**TO DO**
Your answer should be the lines below from the one with "I-42m, No. 121" to the one with "Im-3m, No. 229", both included, given again exactly and with nothing added.

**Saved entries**
——————————
{"formula": "cerium hexaboride", "sg": "Pm-3m, no. 221", "xc": "revPBE+D3", "spin moment of Ce [μB]": 0.66, "measured": "ordered moment = 0.7 μB (CaB6 type, for Ce, 1.3 K)"}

Crystal  Symmetry  System  Method  Remark  Result  expt.
(210)-oriented ZrCuSn surface  Pnma, No. 62  -  r2SCAN  -  surface energy per unit area 1.48 J/m2  -
Cu4GaSn  P-6m2  -  r2SCAN  -  formation enthalpy 0.10 eV atom⁻¹  -
Ba2OTe  P4/nmm, No. 129  -  AFQMC on the volume (with the RPA's size correction)  -  V0 (AFQMC) 36.37 A^3/atom; volume correction ΔV/V from AFQMC -2.0 %; bulk modulus from auxiliary-field quantum Monte Carlo 20.4 GPa  volume = 31.49 Å³/atom (200 K, diffraction)
Ti2SnO6  P42/mnm, No. 136  -  r2SCAN  -  volume per atom 11.0 A^3/atom  -
V-phase Ti4Ni4Si7  -  -  r2SCAN+DMFT at 600 K with a fixed double counting, paramagnetic  -  energy gap from paramagnetic DMFT 0.0 eV; DMFT mass renormalization 1.14; γ_DMFT per f.u. 15.5 mJ/(mol K²); maximum root-mean-square z component of the instantaneous local moment in DMFT 1.61 Bohr magnetons; max. long-lived local moment mz (DMFT, PM phase) 0.11 Bohr magnetons  -
Ni2TaGa  Fm-3m  (111) surface, no spin  r2SCAN  -  surface energy per unit area 2.10 J/m2  -
Rb2Ba2O3  C2/m, No. 12  -  AFQMC on cohesion (with the RPA's size correction)  -  cohesive energy from auxiliary-field quantum Monte Carlo 3.95 eV atom⁻¹; ratio of the correlation contribution to the total cohesive energy 46 %  -
La4As3  I-43d, No. 220  -  r2SCAN+rVV10  -  B0 68 GPa  -
FeCo5Ga6  Immm, No. 71  -  r2SCAN  -  net magnetic moment μ 0.00 μB per atom  -
Zr3S4  Cmmm, No. 65  -  r2SCAN  -  modulus of elasticity in shear 51 GPa; elastic modulus 131 GPa  -
HfCo  Pm-3m, No. 221  -  r2SCAN  -  formation enthalpy -0.34 eV atom⁻¹  -
double perovskite La2ZnPtO6  -  -  r2SCAN  -  formation enthalpy -2.46 eV atom⁻¹  -
Ti2V2O7  C2/m, No. 12  -  r2SCAN+U  -  formation enthalpy -2.86 eV atom⁻¹  -
dimorphite (As4S3)  Pnma  -  r2SCAN+rVV10  -  volume per atom 26.1 A^3/atom  volume = 26.28 Å³/atom (diffraction)
chromium niobate (CrNbO4)  I41md, No. 109  -  the RPA on the spins' coupling (on r2SCAN+U's orbitals)  too small to rank the orders  RPA energy gain of ferromagnetic over antiparallel alignment 0.0 meV per magnetic atom  -
Bi2TeS2  R3m, No. 160  -  r2SCAN+rVV10  -  volume per atom 28.8 A^3/atom  -
Ta5Sn  Cmmm, No. 65  -  r2SCAN  -  formation enthalpy -0.04 eV atom⁻¹  -
Pr4CoSn8  Pmm2  (113) surface  r2SCAN  -  surface energy per unit area 0.85 J/m2  -
Y2PtSn  P21/m, No. 11  -  r2SCAN+rVV10  -  density 8.22 g/cm³; decomposition energy ΔEd (compound minus competing phases) 2 meV/atom; cohesive energy 5.67 eV atom⁻¹; density of states at the Fermi level 0.24 per eV per atom  -
(112)-oriented V5Mn4Os surface  P4/mmm, No. 123  -  r2SCAN  -  surface energy per unit area 2.64 J/m2  -
Bi16O25  I-42m, No. 121  -  r2SCAN+rVV10  -  net magnetic moment μ 0.05 μB per atom  -
Sr2SF2  P-3m1, No. 164  -  HSE06  -  computed VBM–CBM gap 4.62 eV  -
Y2Cu7Al3  P2/m, No. 10  -  r2SCAN  -  formation enthalpy -0.39 eV atom⁻¹  -
FeRh3Al4  Im-3m, No. 229  -  r2SCAN  -  volume per atom 12.8 A^3/atom  -
Co3SnB  Pm-3m  -  r2SCAN  -  volume per atom 11.5 A^3/atom  -
BaGaF5  P212121, No. 19  -  an optimally tuned hybrid with spin-orbit coupling  -  computed VBM–CBM gap 11.49 eV  -
lanthanum hafnium oxide pyrochlore  -  -  r2SCAN  -  volume per atom 14.2 A^3/atom  -
Hg3Se2S  Cc, No. 9  -  r2SCAN+rVV10  -  modulus of elasticity in shear 13 GPa; elastic modulus 35 GPa  -
BaCo5P3  Cmcm, No. 63  -  r2SCAN  -  volume per atom 13.7 A^3/atom  -
Ca5Al6O14  Cmc21  -  HSE06  -  computed VBM–CBM gap 5.99 eV  -
TlMgPO4·6H2O  Pmn21, No. 31  -  HSE06  -  computed minimum direct energy gap 6.22 eV  -
(10-11)-oriented Ti2Ni3Zn surface  P-3m1, No. 164  -  r2SCAN  -  surface energy per unit area 2.16 J/m2  -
We ran LC-ωPBE-D3(BJ)/SMD//B3LYP-D4 on the reaction HF + SiCl(OH)3 → HCl + SiF(OH)3 in aqueous solution (in pure water, 1 M undissociated molecules, continuum solvation only) (remark: checked against only a few measurements; the continuum hydrates HF too weakly) and found that its Gibbs free energy of reaction at 25 °C is -41.1 kJ/mol. We ran r²SCAN on an O atom (bonded to 3 Ga; 2.74 Å from the defect) at an O vacancy (charge 0; the missing O was bonded to 1 In and 2 Ga; nearest metals Ga at 1.6 Å, In at 1.6 Å, Ga at 2.7 Å, Ga at 3.0 Å and In at 3.2 Å) in amorphous In-Ga oxide (In:Ga = 1:1) (remark: such values missed their lab check; a learned potential made the glass) and found that its nuclear quadrupole coupling constant C_Q of ¹⁷O is 6.10 MHz and its quadrupole asymmetry parameter η is 0.63. We ran LAK on mitrofanovite Pt3Te4 (DFT-r2SCAN optimised crystal structure) (remark: without dispersion, so weakly bound layers or chains may lie too far apart) and found that its ballistic-limit conductance per cross-sectional area, current crossing the (0001) plane is 0.219 ×10¹⁵ S/m², its ballistic-limit conductance per cross-sectional area, current crossing the (10-10) plane is 0.395 ×10¹⁵ S/m², its ballistic-limit conductance per cross-sectional area, current crossing the (11-20) plane is 0.388 ×10¹⁵ S/m² and its ballistic-limit conductance per cross-sectional area, current crossing the (10-11) plane is 0.396 ×10¹⁵ S/m². We ran HSE06 on r²SCAN geometries on an O atom (bonded to 2 Ga and 1 Zn; 3.49 Å from the defect) at an O vacancy (charge +2; the missing O was bonded to 1 In and 2 Zn; nearest metals In at 2.2 Å, Zn at 2.4 Å, Zn at 2.5 Å, Ga at 2.7 Å and Ga at 2.8 Å) in InGaZnO4 (amorphous) (remark: such values missed their lab check; a learned potential made the glass) and found that its nuclear quadrupole coupling constant C_Q of ¹⁷O is 6.51 MHz. When a suspended 0.44 nm diameter [010]-oriented nanowire of TiSi2 in Fddd (axes chosen so that a < b < c, 9-atom Ti3Si6 repeat unit, axial transport at 300 K) is calculated with PBEsol on rescaled r²SCAN geometries (remark: not checked against measurements; partly reconstructed from the ideal cut; gapped, so only thermal carriers conduct and the value is very unsure), the Sharvin conductance is 0.0062 G₀, the specific ballistic conductance G_b/A is 0.0032 ×10¹⁵ S/m², the Sharvin conductance per unit area relative to the bulk value is 0.0053 and the conductivity relative to bulk at the same constant relaxation time is 0.0009. We ran transition-state theory on rev-vdW-DF2 on r²SCAN+rVV10 geometries on one Kr atom in a-BN with sp² hybridization (remark: not checked against measurements; the glass is a bond-switching model; uncertain by an order of magnitude or more; a real film may be far more permeable) and found that its log10 of the permeability coefficient in mol/(m·s·Pa) at infinite dilution and 25 °C, median over 5 simulation cells is -88.3, its log10 of the permeability coefficient in mol/(m·s·Pa) at infinite dilution and 200 °C, median over 5 simulation cells is -61.1 and its log10 of the permeability coefficient in mol/(m·s·Pa) at infinite dilution and 400 °C, median over 5 simulation cells is -47.3. When [Ce(OH)4(H2O)2] in water (distorted octahedral structure, 2S + 1 = 1) is calculated with ωB97M-V/SMD//B3LYP-D4 with no outer waters, the IAO partial charge of Ce is 1.32 e, the mean q_IAO per OH ligand is -0.41 e, the mean IAO partial charge on the H₂O ligands is 0.16 e and the IAO charge on the most positive H is 0.428 e. We ran r²SCAN+rVV10//rev-vdW-DF2 on SiH3SiH2 adsorbed on Mo(110) with an Si precoverage of 10.7 nm⁻² (slab area 1.12 × 10⁻¹⁴ cm² per cell) (remark: the same calculation in rev-vdW-DF2 missed its lab check on clean surfaces) and found that its formation energy (reference species: SiH4(g), H2(g)) is -1.03 eV and its change in adsorbate binding energy from the clean surface (positive = weakened, negative = strengthened) is 1.45 eV. We ran RPBE + transition-state theory with a kT/h prefactor on a Si dangling bond (backed by two Si and one O) near the interface of HfO2/SiO2 on Si(001) (0.5 Å into the Si from interface 4, the lower (001) face of Si against SiO2, total charge 0, reaction: Si-H + H2S → Si-SH + H2) (remark: one path at one site in one model; the products have a lower arrangement; not checked against measurements) and found that its zero-point-corrected log10 of the reverse reaction rate in s⁻¹ at 125 °C is -0.1 and its zero-point-corrected log10 of the reverse reaction rate in s⁻¹ at 400 °C is 5.4. We ran r²SCAN + dilute-defect thermodynamics on HfSi in Pnma (Si-rich by 0.2 at.%) (remark: this method missed its lab check on diffusion in compounds) and found that its Q_eff for Hf vacancy-mediated diffusion, ∥ b, 300 °C (E_f + E_m) is 3.95 eV, its Q_eff for Si vacancy-mediated diffusion, ∥ b, 300 °C (E_f + E_m) is 4.95 eV, its Q_eff ∥ b (300 °C, Hf antisite-vacancy pair, formation + migration) is 13.26 eV, its total effective activation energy along b for diffusion by vacancy pairs (divacancies) at 300 °C, formation plus migration is 5.68 eV and its sum of effective formation and migration energies for Si interstitial diffusion along b at 300 °C is 4.79 eV. When the point defect B(Ga) in GaAs (charge q = 0, n_def = 1×10²⁰ cm⁻³) is calculated with r²SCAN + T-matrix and Boltzmann transport (remark: this method missed its lab check), the mode-averaged phonon scattering rate at 0.5 THz due solely to defect-induced mass disorder is 0.0076 ns⁻¹, the mode-averaged phonon scattering rate at 1 THz due solely to defect-induced mass disorder is 0.13 ns⁻¹, the mode-averaged phonon scattering rate at 1.5 THz due solely to defect-induced mass disorder is 0.82 ns⁻¹, the mode-averaged phonon scattering rate at 2 THz due solely to defect-induced mass disorder is 4.5 ns⁻¹, the mode-averaged phonon scattering rate at 3 THz due solely to defect-induced mass disorder is 36 ns⁻¹ and the mode-averaged phonon scattering rate at 4 THz due solely to defect-induced mass disorder is 11 ns⁻¹. We ran r²SCAN ΔSCF on the point defect V(As) in AlAs (charge +1, atom: As with 4 Al at 2.45 to 2.49 Å, 4.0 Å from the defect) (remark: such values missed their lab check) and found that its As 3d core-level binding energy shift from the defect-free crystal is 0.32 eV, its initial-state contribution to the As 3d core-level shift relative to the perfect crystal is 0.39 eV and its final-state contribution to the As 3d core-level shift relative to the perfect crystal is -0.07 eV. We ran harmonic transition-state theory on rev-vdW-DF2 on TaI4_ads → TaI3_ads + I_ads on silicon-terminated TaSi2(10-12) (remark: this method missed its lab check on barriers) and found that its decadic logarithm of the forward rate coefficient in s⁻¹ at 200 °C is 12.1, its decadic logarithm of the forward rate coefficient in s⁻¹ at 300 °C is 12.1 and its decadic logarithm of the forward rate coefficient in s⁻¹ at 400 °C is 12.1. We ran r²SCAN+rVV10 on a freestanding Hf0.5Zr0.5O2 membrane with (010) faces and 5 cation layers, derived from the polar oIII polymorph (Pca2_1) ([001] polar axis, Hf and Zr on alternating atomic planes, pristine surfaces) (remark: not checked against measurements) and found that its layer-resolved ECoN, cation layer 1 from the higher-E_vac surface is 4.7, its layer-resolved ECoN, cation layer 2 from the higher-E_vac surface is 6.9, its layer-resolved ECoN, cation layer 3 from the higher-E_vac surface is 6.9, its layer-resolved ECoN, cation layer 4 from the higher-E_vac surface is 6.8 and its layer-resolved ECoN, cation layer 5 from the higher-E_vac surface is 5.4. When Te-doped Si (Fd-3m, 7.7×10²⁰ cm⁻³, 1.56 at.% substitutional Te) (neutral dopants arranged periodically, fixed undoped r2SCAN cell, without spin-orbit interaction) is calculated with HSE06 on r²SCAN geometries (remark: not checked against measurements), the Fermi level position above the CBM (pristine host, same electron density, compensating jellium) is 0.363 eV. When the reaction Si-N + H2 → Si-H + H-N of one molecule with one Si-N bond in a-SiCN:H with 39 at.% H (modeled as Si36N22C28H54) (one representative reaction site, r(Si–N) = 1.73 Å, first shell of attacked Si: 2 N + 2 C, of leaving N: 1 H + 2 Si, at 121° and 123° from the N–Si bond) is calculated with PBE0-D3(BJ) on r²SCAN+rVV10 geometries (remark: the same calculation in r2SCAN+rVV10 missed its lab check on reaction energies; the glass is a bond-switching model), the Δ_rE relative to the infinitely separated molecule and glass, negative if exoergic is 1.05 eV. When the protolytic ligand substitution of WCl6(g) with HN(CH3)2(g) that produces W(N(CH3)2)Cl5(g) and releases HCl(g) is calculated with transition-state theory with Eckart tunneling on r²SCAN-D4//ωB97X-D3(BJ) (remark: the same calculation in ωB97M-V missed its lab check on rates), the log₁₀ of the rate coefficient in cm³ molecule⁻¹ s⁻¹ at 100 °C in the high-pressure limit is -24.6, the log₁₀ of the rate coefficient in cm³ molecule⁻¹ s⁻¹ at 200 °C in the high-pressure limit is -22.5, the log₁₀ of the rate coefficient in cm³ molecule⁻¹ s⁻¹ at 300 °C in the high-pressure limit is -21.1 and the log₁₀ of the rate coefficient in cm³ molecule⁻¹ s⁻¹ at 400 °C in the high-pressure limit is -20.1. We ran r²SCAN+rVV10//rev-vdW-DF2 on TaI3* on the N-terminated ε-TaN(10-11) surface (remark: the same calculation in rev-vdW-DF2 missed its lab check; some starts fell apart, so it may be short-lived) and found that its E_ads (negative if bound) is -6.89 eV and its energy of formation from Ta(s), HI(g) and H2(g) is -6.82 eV. When gaseous SnBrI3 (name: bromotriiodotin) is calculated with ωB97M-V//ωB97X-D3(BJ) (remark: not checked against measurements; probably a little low, as the bonds to iodine come out too short), the EA_v is 1.72 eV and the first VDE of the corresponding monoanion is 3.14 eV. We ran rev-vdW-DF2 on the surface reaction BH2_ads → BH_ads + H_ads on single-crystal Ni(111) (remark: not checked against measurements) and found that its reaction energy with each species adsorbed separately is -0.22 eV. We ran HSE06 on r²SCAN geometries on an In atom (bonded to 5 O; 3.40 Å from the defect) at an O vacancy holding two H (charge 0; as two H on metals; the missing O was bonded to 1 Ga and 3 Zn; nearest metals Zn at 1.7 Å, Zn at 1.9 Å, Zn at 1.9 Å, Ga at 2.4 Å and In at 3.5 Å) in amorphous In-Ga-Zn oxide (In:Ga:Zn = 1:2:1) (remark: such values missed their lab check, which had only other elements; a learned potential made the glass; includes a lasting rearrangement of the glass) and found that its indium-115 quadrupolar coupling C_Q is 107 MHz. We ran harmonic transition-state theory on RPBE//rev-vdW-DF2 on CH3CHCH2* dissociation to CH2CHCH2* + H* on CO/Rh(111) with 9.9 CO species/nm² (slab area 1.01 × 10⁻¹⁴ cm² per cell) (remark: any barrier to entering the layer is left out) and found that its log10 of the reactive sticking coefficient at 300 °C, neglecting site blocking by the layer is -23.6. We ran ωB97M-V//ωB97X-D3(BJ) on dissociative attachment of a free electron to an isolated MoH molecule to form Mo⁻ and H (remark: not checked against measurements) and found that its thermodynamic threshold energy at 0 K is 1.75 eV. When Gd/Nb-codoped Hf0.5Zr0.5O2 in the antipolar Pbca phase, 12.5 cation% Gd and 12.5 cation% Nb (unstressed, disorder represented by a single Hf12Zr12Gd4Nb4O64 quasirandom cell) is calculated with PBEsol (remark: not checked against measurements), the energy relative to the polar orthorhombic Pca2_1 phase is -9.0 meV per formula unit. We ran r²SCAN+rVV10 on the reaction N-H* + Ru(tmm)(CO)3 → N-Ru(CO)3(tmm·H)* (Ru(tmm)(CO)3 = tricarbonyl(trimethylenemethane)ruthenium) at a full inhibitor layer of HCOOH (bound by HCOOH + NH2* → CHO2* + NH3; 4.3 per nm²), less one molecule per cell, on amorphous Si3N4 with 4.3 NH2 and 4.3 NH per nm² (1.16 nm² cell) (remark: not checked against measurements; from a constrained structure, not a true saddle; its edge-sharing tetrahedra may be unusually reactive; one patch of a glass that a learned potential made; the slab has a lower form; the true top may be higher) and found that its E_TS − E(separated reactants) is 0.76 eV, its transition-state energy relative to the adsorbed state is 1.42 eV and its E_TS(inhibited) − E_TS(uninhibited), each at its best site is 0.38 eV. We ran PBE0-D3(BJ)//ωB97X-D3(BJ) on neutral loss of PH3 on electron ionization of gaseous TaF5(PH3) (products: TaF5⁺ + PH3 + 2 e⁻) (remark: not checked against measurements) and found that its thermodynamic threshold energy at 0 K is 13.84 eV. We ran scalar-relativistic ωB97M-V on an isolated pair of neutral He and Tl atoms (lowest electronic state found, spin-unrestricted) (remark: unlike r2SCAN's) and found that its N_α − N_β at R = 0.4 Å is 1, its N_α − N_β at R = 0.45 Å is 1, its N_α − N_β at R = 0.5 Å is 1 and its N_α − N_β at R = 0.6 Å is 1. We ran r²SCAN+rVV10 on atomic N adsorbed on amorphous SiO2 with 4.1 F per nm² (coverage 0.69 per nm²) (remark: distant slab atoms move, so it may depend on the cell's size; one small patch, and a learned potential made the glass; the surface is metastable, as it has a lower form; a bond of the surface opens) and found that its Q_Bader(adsorbate), net is -0.64 e, its ΔE_vac on adsorption is 0.06 eV and its adsorbate magnetic moment, Hirshfeld spin analysis, magnitude is 0.69 Bohr magnetons. When rutile-type TiO2 with 1 Zr substituted for Ti per 8 formula units (fully strained epitaxial (110) film on SnO2, monoclinic Cm phase, ideal rutile axes, a ≤ b) is calculated with r²SCAN+rVV10 (remark: not checked against measurements; functionals give different space groups; for one orientation of the dopants), the lattice constant a is 4.616 Å, the b is 4.616 Å, the cell length c is 3.201 Å, the volume per formula unit is 34.02 Å³ and the maximum lattice angle deviation from 90° is 4.0 degrees. When the reaction O-H* + MoO2Cl2 → O-MoO2Cl* + HCl at a full inhibitor layer of acetylacetone (enol) (bound by Hacac + OH* → C5H7O2* + H2O; 2.0 per nm²), less one molecule per cell, on a-TiO2 slab with 4.1 surface OH per nm² (1.46 nm² supercell, gas pressure 10 Pa) is calculated with transition-state theory on rev-vdW-DF2//r²SCAN+rVV10 (remark: not checked against measurements; from a constrained structure, not a true saddle; one patch of a glass that a learned potential made; with estimated vibrations), the log₁₀ of the net reaction rate per surface site (s⁻¹) at 250 °C, side reactions ignored is 1.6, the log₁₀ of the net reaction rate per surface site (s⁻¹) at 400 °C, side reactions ignored is 1.1 and the log₁₀ of the net reaction rate per surface site (s⁻¹) at 550 °C, side reactions ignored is 0.8. When the P21/c monoclinic phase of HfO2 with Tm dopants at 12.5% of cation sites and charge-neutralizing O vacancies at 3.12% of sites (unstressed, disorder represented by a single Hf28Tm4O62 quasirandom cell) is calculated with PBEsol (remark: not checked against measurements), the orientationally averaged ε_∞ is 4.81. We ran r²SCAN on r²SCAN+rVV10 geometries on the reaction Si-O + HF → Si-F + H-O of one molecule with one Si-O bond in porous organosilicate glass (SiCOH) with two methyl groups to three Si (modelled as Si27C18O45H54) (at one 1.64 Å bond picked for a low transition state, with the attacked Si bonded to 3 O and 1 C, and the leaving O to 2 Si at an angle of 128° to the bond) (remark: not checked against measurements; the glass is a bond-switching model) and found that its ΔE(free molecule + empty glass → pre-reaction complex) is -0.27 eV.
——————————
**RESPONSE FOR THIS EXERCISE**
Bi16O25  I-42m, No. 121  -  r2SCAN+rVV10  -  net magnetic moment μ 0.05 μB per atom  -
Sr2SF2  P-3m1, No. 164  -  HSE06  -  computed VBM–CBM gap 4.62 eV  -
Y2Cu7Al3  P2/m, No. 10  -  r2SCAN  -  formation enthalpy -0.39 eV atom⁻¹  -
FeRh3Al4  Im-3m, No. 229  -  r2SCAN  -  volume per atom 12.8 A^3/atom  -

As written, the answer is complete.